Remember, like I said–this is a BEST case scenario and these suggestions are just a starting point, because things may not go this well at all.

You saw that for Iodine 131 (whose half-life is 8 days) to decay to 3% takes about 6 weeks.  The other possible radioactive contaminants have half-lives of many years–that means many years to be reduced from 100% just to 50%.

Most of the precautions listed above are not going to be anywhere near sufficient if we receive fallout of anything other than Iodine 131–or if we receive more than trace amounts of it (Iodine 131).

(Perhaps now it is a bit easier to understand why some people are so opposed to nuclear energy–and why some people are making such a ‘big fuss’ about what is going on now.)
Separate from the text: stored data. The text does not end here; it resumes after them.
{"compound": "amorphous Mg/Al-doped In₂O₃ (9 cation % Mg and 6 cation % Al)", "method": "ML-r²SCAN+rVV10", "remark": "a learned potential made the glass", "E-modulus [GPa]": 112}
{"compound": "amorphous germanium-tellurium-selenium (12 at.% Ge, 36 at.% Te and 52 at.% Se)", "method": "ML-r²SCAN+rVV10", "remark": "a learned potential made the glass", "E-modulus [GPa]": 16}
{"compound": "amorphous titanium-silicon-phosphorus-tellurium (29 at.% Ti, 19 at.% Si, 15 at.% P and 37 at.% Te)", "method": "ML-r²SCAN+rVV10", "remark": "a learned potential made the glass", "E-modulus [GPa]": 41}
{"compound": "amorphous Al64N36 oxynitride with 10% N", "method": "ML-r²SCAN+rVV10", "remark": "a learned potential made the glass", "E-modulus [GPa]": 141}
{"compound": "amorphous Si53N35P12 oxide", "method": "ML-r²SCAN+rVV10", "remark": "a learned potential made the glass", "E-modulus [GPa]": 61}
{"compound": "amorphous indium-germanium-selenium (19 at.% In, 40 at.% Ge and 41 at.% Se)", "method": "ML-r²SCAN+rVV10", "remark": "a learned potential made the glass", "E-modulus [GPa]": 41}
{"compound": "amorphous Zr77Co23", "method": "ML-r2SCAN meta-GGA", "remark": "a learned potential made the glass; the modulus is about 15% above a fully relaxed glass's", "E-modulus [GPa]": 70}
{"compound": "amorphous yttrium-carbon-nitrogen (54 at.% Y, 28 at.% C and 18 at.% N, 2.211 g/cc)", "method": "ML-r²SCAN+rVV10", "remark": "a learned potential made the glass", "E-modulus [GPa]": 86}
MnNb2C2HS [No. 164], (0001)-oriented surface by ML-DFT-r2SCAN -> work function φ 5.67 eV
AlBCa2O7Si [No. 5] by ML-DFT-r2SCAN -> static dielectric constant κ 9.9
Cs3K6Pd3Po8Rb [No. 115] by ML-HSE06 with spin-orbit coupling where it matters, averaged at 300 K, over all directions -> avg. mh* at the HSE06 level 1.06 mₑ
Cu3H2O10W2 [No. 2] by ML-r2SCAN+U -> estimated electronic band gap 2.24 eV
Rh host with Ti solute at T = 750 K by ML-DFT-r2SCAN -> ΔG_seg (bulk → GB) -0.15 eV
CrMo2O9P [No. 5] by ML-r2SCAN+U and HSE06 -> static dielectric constant κ 7.5
AuI3Rb [No. 12] by ML-r2SCAN+rVV10 -> mean κ_lat at 300 K with no phonon–isotope scattering (r2SCAN phonon BTE) 0.268 W/(m K)
AlN (10-10) deposited on Sr2TiO4 (001) by ML-r2SCAN+rVV10 (remark: this method failed a lab check) -> work of separation 1.87 J m-2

Compound & Symmetry & Case & Functional & Remark & Result \\
\hline
amorphous SiO2/HfO2 gate stack with 75% Ca–25% Ag oxide dipole layer & - & - & ML-r²SCAN & a learned potential made the glass; this method failed a lab check; the HfO2 is largely crystalline & threshold shift -1.03 V \\
CuLuO2 & R-3m & (01-12) surface & ML-RPBE & - & adsorption energy of N by RPBE 2.6 eV \\
InAs (110) [F-43m]/TlBr (110) [Pm-3m], lattice match 2 & - & - & ML-r2SCAN+rVV10 & this method failed a lab check & work of separation 0.5 J/m² \\
PtTe–1L-ZrSe2 interface & - & - & ML-r2SCAN+rVV10 & - & unrelaxed work of separation 0.3 J/m² \\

Properties predicted by machine learning for real and hypothetical materials (not first-principles results):

Task: estimate the ML-r2SCAN result for a (101̄1)-oriented AsGeInO₆ surface (P3̄1c).
Answer: ionization potential 7.66 eV

Q: What does ML-r2SCAN+rVV10 give for a (0001)-oriented AuPSe₃ surface (R3̄)?
A: The ionization potential is 5.48 eV.

Task: estimate the ML-r2SCAN+rVV10 result for a (112̄0)-oriented InScSe₄Zn surface (R3m).
Answer: ionization potential 5.78 eV

Q: What does ML-r2SCAN+U give for the (211) surface of PbMgCdO4 (Imma)?
A: The ionization potential is 6.11 eV.

Q: What does ML-r2SCAN give for the (11-1) surface of PrAgSe2 (P21/c) (remark: 4f levels left out)?
A: The ionization potential is 5.22 eV.

Task: estimate the ML-r2SCAN result for a (011)-oriented AgMo₃Nb₈O₃₂ surface (P1).
Answer: ionization potential 7.82 eV

Task: estimate the ML-r2SCAN result for a (112̄0)-oriented Hf₅O₃₆SnSr₂₄ surface (P3̄).
Answer: ionization potential 4.05 eV

Q: What does ML-r2SCAN+U give for the (01-12) surface of ZnHfF6 (R-3)?
A: The ionization potential is 10.11 eV.

Task: estimate the ML-r2SCAN+rVV10 result for a (101̄0)-oriented C₆GeK₂N₆ surface (P3̄1m).
Answer: ionization potential 8.04 eV

Q: What does ML-r2SCAN give for a (0001)-oriented GeIn₂Se₂ surface (P3̄m1)?
A: The ionization potential is 5.62 eV.

Task: estimate the ML-r2SCAN+rVV10 result for the (102) surface of Ca12Mg6Sb4As2Se9 (C2/m).
Answer: ionization potential 3.89 eV

Task: estimate the ML-r2SCAN result for a (110)-oriented N₂O₃Sn₃ surface (Cmc2₁).
Answer: ionization potential 6.18 eV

At the ML-r2SCAN meta-GGA level, amorphous 82.2HfO<sub>2</sub>-4.9La<sub>2</sub>O<sub>3</sub>-9.7ZrO<sub>2</sub>-3.2Bi<sub>2</sub>O<sub>3</sub> (mol%) (remark: a learned potential made the glass) shows a static dielectric constant of 20.9.
At the ML-r2SCAN meta-GGA level, amorphous Si<sub>0.9</sub>B<sub>0.05</sub>Al<sub>0.05</sub>O<sub>0.688</sub>N<sub>0.841</sub> (remark: a learned potential made the glass) shows a static dielectric constant of 6.47.
At the ML-r2SCAN meta-GGA level, amorphous 75.7HfO<sub>2</sub>-13Nb<sub>2</sub>O<sub>5</sub>-11.3SiO<sub>2</sub> (mol%) (remark: a learned potential made the glass) shows a static dielectric constant of 17.7.
According to ML-r2SCAN meta-GGA, amorphous Fe68Ba32 oxynitride with 20% N (remark: a learned potential made the glass) has a static dielectric constant of 14.3.
According to ML-r2SCAN meta-GGA, amorphous Ga28S63Se9 (remark: a learned potential made the glass) has a static dielectric constant of 8.9.
At the ML-r2SCAN meta-GGA level, amorphous 80TiO<sub>2</sub>-20HfO<sub>2</sub> (mol%) (remark: a learned potential made the glass) shows a static dielectric constant of 28.4.
According to ML-r2SCAN meta-GGA, amorphous Hf<sub>0.81</sub>Al<sub>0.19</sub>O<sub>1.482</sub>N<sub>0.282</sub> (remark: a learned potential made the glass) has a static dielectric constant of 19.1.
According to ML-r2SCAN meta-GGA, amorphous Ge<sub>32</sub>Se<sub>48</sub>S<sub>20</sub> (remark: a learned potential made the glass) has a static dielectric constant of 7.36.
At the ML-r2SCAN meta-GGA level, amorphous Si<sub>0.81</sub>Y<sub>0.12</sub>Ca<sub>0.07</sub>O<sub>0.784</sub>N<sub>0.724</sub> (remark: a learned potential made the glass) shows a static dielectric constant of 8.7.
At the ML-r2SCAN meta-GGA level, amorphous Y<sub>0.4</sub>Pb<sub>0.33</sub>Si<sub>0.27</sub>O<sub>0.519</sub>N<sub>0.634</sub> (remark: a learned potential made the glass) shows a static dielectric constant of 20.1.
At the ML-r2SCAN meta-GGA level, amorphous 45SiO<sub>2</sub>-37SrO-18GeO<sub>2</sub> (mol%) (remark: a learned potential made the glass) shows a static dielectric constant of 8.3.
At the ML-r2SCAN meta-GGA level, amorphous W85Nb15 oxide (remark: a learned potential made the glass) shows a static dielectric constant of 13.1.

Surrogate-model predictions for materials that may not exist.

formula	space group	functional	Poisson's ratio (μ)
La4MnSe7	C2/m	ML-r²SCAN+rVV10	0.312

# Output of a DFT surrogate (not simulated directly)

compound & symmetry & system & functional & remark & result \\
\hline
Y$_2$Ge$_2$O$_7$(001) [P4$_3$2$_1$2] covered by Cu(111) [Fm$\bar{3}$m], fit 2 & - & - & ML-r2SCAN+rVV10 with HSE06 band edges & this method failed a lab check & electron barrier 1.65 eV \\
Rb$_2$SnCl$_6$(100) [Fm$\bar{3}$m] covered by MgAg(111) [Pm$\bar{3}$m] & - & - & ML-r2SCAN+rVV10 with HSE06 band edges & this method failed a lab check & electron barrier 0.33 eV \\
FeCuNi$_4$B$_3$Rh$_7$ & Pbam & Fe_Rh + Rh_Fe antisite pair, charge: 0 & ML-DFT-r2SCAN & - & energy to exchange two nearby atoms 0.25 eV \\
Tm$_3$AlO$_6$ (thulium aluminum oxide) & P2$_1$/c & - & ML-DFT-HSE06 & - & electronic permittivity 3.73 \\
MgVTe$_2$ (magnesium vanadium telluride) & Pmma & - & ML-DFT-HSE06 & - & estimated band gap 1.91 eV \\
La$_3$Y$_3$S$_8$ (lanthanum yttrium sulfide) & C2/m & - & ML-rev-vdW-DF2 & - & formation energy -2.28 eV per atom \\
Sc7MnCu2Se7S4 & Amm2 & - & ML-DFT-r2SCAN & - & plasma frequency 1.62 eV \\
interface of Ga$_{0.9375}$In$_{0.0625}$As with GaSb$_{0.1875}$As$_{0.8125}$, (001) orientation, at the in-plane lattice constant of GaAs & - & - & ML-HSE06 + SOC & this method failed a lab check & hole barrier from the first layer into the second -0.27 eV \\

# Learned estimates of DFT results for possibly hypothetical materials

With ML-r2SCAN meta-GGA, we obtain for the (100) surface of Sc7Ga4Cu9Ag2 in P-4m2 an electron work function of 3.89 eV.

With ML-r2SCAN meta-GGA, we obtain for the (10-11) surface plane of Zr3Cu4As4W5 in P-31m an electron work function of 4.05 eV.

Calculations on the (111) surface of Sm2TlO in Fm-3m with ML-r2SCAN meta-GGA yield an electron work function of 3.51 eV.

Calculations on the (10-10) surface plane of BeEuSi in P63/mmc with ML-r2SCAN meta-GGA yield an electron work function of 2.35 eV.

Li3AtBr2 (Cc, no. 9) / ML-r2SCAN+rVV10 / effective mass (holes) 2.12 mₑ
BaZn3N3H6F5 (P-1, no. 2) / ML-r2SCAN / effective mass (holes) 4.6 mₑ
TaCs2Br5Cl (I4mm, no. 107) / ML-r2SCAN+rVV10 / effective mass (holes) 10.5 mₑ
potassium perrhenate (I41/a, no. 88) / ML-r2SCAN / effective mass (holes) 8.2 mₑ
C6H8KNO4 (C2/c) / ML-r2SCAN+rVV10 / effective mass (holes) 10.4 mₑ
cadmium metaniobate (P21/m, no. 11) / ML-r2SCAN+U / effective mass (holes) 3.2 mₑ
GaTlK2Te4 (I-42m, no. 121) / ML-r2SCAN+rVV10 / effective mass (holes) 0.71 mₑ
Al4Ba2Se13 (P21/c, no. 14) / ML-r2SCAN / effective mass (holes) 2.26 mₑ
Mo2GaLiO8 (P-1, no. 2) / ML-r2SCAN / effective mass (holes) 8.9 mₑ
IrSCl (P63mc, no. 186) / ML-r2SCAN+rVV10, averaged at 300 K / mean hole effective mass m_h* 1.58 mₑ
PbThCs2Se3S (P1, no. 1) / ML-r2SCAN+rVV10 / effective mass (holes) 0.88 mₑ
Al2TeSe2 (I41md, no. 109) / ML-r2SCAN+rVV10 / effective mass (holes) 2.09 mₑ
AcScCoO6 (P-421m) / ML-r2SCAN / effective mass (holes) 3.12 mₑ
Bi2Sn2Se5 (P-3m1) / ML-r2SCAN+rVV10 / effective mass (holes) 0.33 mₑ
Lu5B9O21 (P2/c, no. 13) / ML-r2SCAN / effective mass (holes) 7.9 mₑ
Rb2GePu3O12 (P-1, no. 2) / ML-r2SCAN / effective mass (holes) 8.9 mₑ
Hg2Cu2O7·2H2O (P-1, no. 2) / ML-r2SCAN / effective mass (holes) 4.8 mₑ
C12H10BrNO2Ru (P-1) / ML-r2SCAN+rVV10 / effective mass (holes) 16.2 mₑ
ReSi2F6 (C2/c, no. 15) / ML-r2SCAN+U+rVV10 / effective mass (holes) 7.9 mₑ
TaCuSbO6 (I-43m, no. 217) / ML-r2SCAN / effective mass (holes) 6.0 mₑ
Na6Ta4Cu3SbS16 (R3m) / ML-r2SCAN+rVV10 / effective mass (holes) 2.46 mₑ
KLi3Zr2Se6 (C2/m) / ML-r2SCAN+rVV10 / effective mass (holes) 0.62 mₑ
CaHoO3 (P63cm, no. 185) / ML-r2SCAN+U / effective mass (holes) 3.4 mₑ
C24H20Zn2Cl2P12Ta2 (P-1) / ML-r2SCAN+rVV10 / effective mass (holes) 6.7 mₑ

| Formula | Space group | System | Theory | Remark | Result |
|---|---|---|---|---|---|
| Sr7Ge5N4 | P21/m | Sr diffusion via vacancies, path: the easiest | ML-r2SCAN+rVV10 on a learned potential's paths | - | diffusion energy barrier 1.06 eV |
| ZnCu2SiSe2S2 | C2 | substitutional N on the Se site | ML-HSE06 | further charges may be stable | transition level ε(0/1-) measured from the VBM 0.39 eV |
| cubic ThTe(110) deposited on orthorhombic ScAlN2(100) [wurtzite (11-20)] | - | - | ML-r2SCAN+rVV10 | this method failed a lab check | work of separation W_sep 1.71 J/m2 |
| epsilon-W2C | - | - | ML-r²SCAN | - | predicted E_gap 0.00 eV |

Estimates from a network trained on simulations for real and hypothetical materials

K4FeAsCl12 in P-1; ML-HSE06; estimated electronic band gap: 1.79 eV
Sc3TlS5 in C2/m; ML-HSE06; estimated electronic band gap: 2.24 eV
WZn2SrN4 in P63/m; ML-HSE06; estimated electronic band gap: 3.37 eV
Ca3PbO4 in I-43m; ML-HSE06; estimated electronic band gap: 3.05 eV
CeHSeCl in R3m; ML-HSE06; estimated electronic band gap: 1.95 eV
Tl8SeS5Cl6 in Cm; an ML model of an optimally tuned hybrid with spin-orbit coupling; estimated electronic band gap: 2.35 eV
C24H36P2Sn6S2 in P-1; ML-HSE06; estimated electronic band gap: 3.05 eV
BaTe2F10 in C2/c; ML-HSE06; estimated electronic band gap: 6.63 eV
RhSr2Li4SbI2 in R3m; ML-HSE06+D3; estimated electronic band gap: 0.86 eV
MgLa3Te2 in Fddd; ML-HSE06; estimated electronic band gap: 0.00 eV
Cr10Po2Te3S5I10 in Pmm2; ML-HSE06; estimated electronic band gap: 0.47 eV
VAg2KO4 in Pc; ML-HSE06; estimated electronic band gap: 3.10 eV
Pd3As2S6 in R3; ML-HSE06; estimated electronic band gap: 1.71 eV
Nb2TiC3 in C2/m; ML-HSE06; estimated electronic band gap: 0.00 eV
NbOF3 in P212121; ML-HSE06; estimated electronic band gap: 5.48 eV
AuAg2PS4 in I-42m; ML-HSE06; estimated electronic band gap: 1.65 eV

For now, not much is being said.  For now, most people prefer to believe everything is ok (and those who may potentially have legal liability prefer it that way too).  But that doesn’t mean nothing is happening! That is precisely how the Chernobyl event was handled (and the BP spill . . .?).

For a nation that is prone to denial, an invisible, unreported danger is the easiest of all to ignore!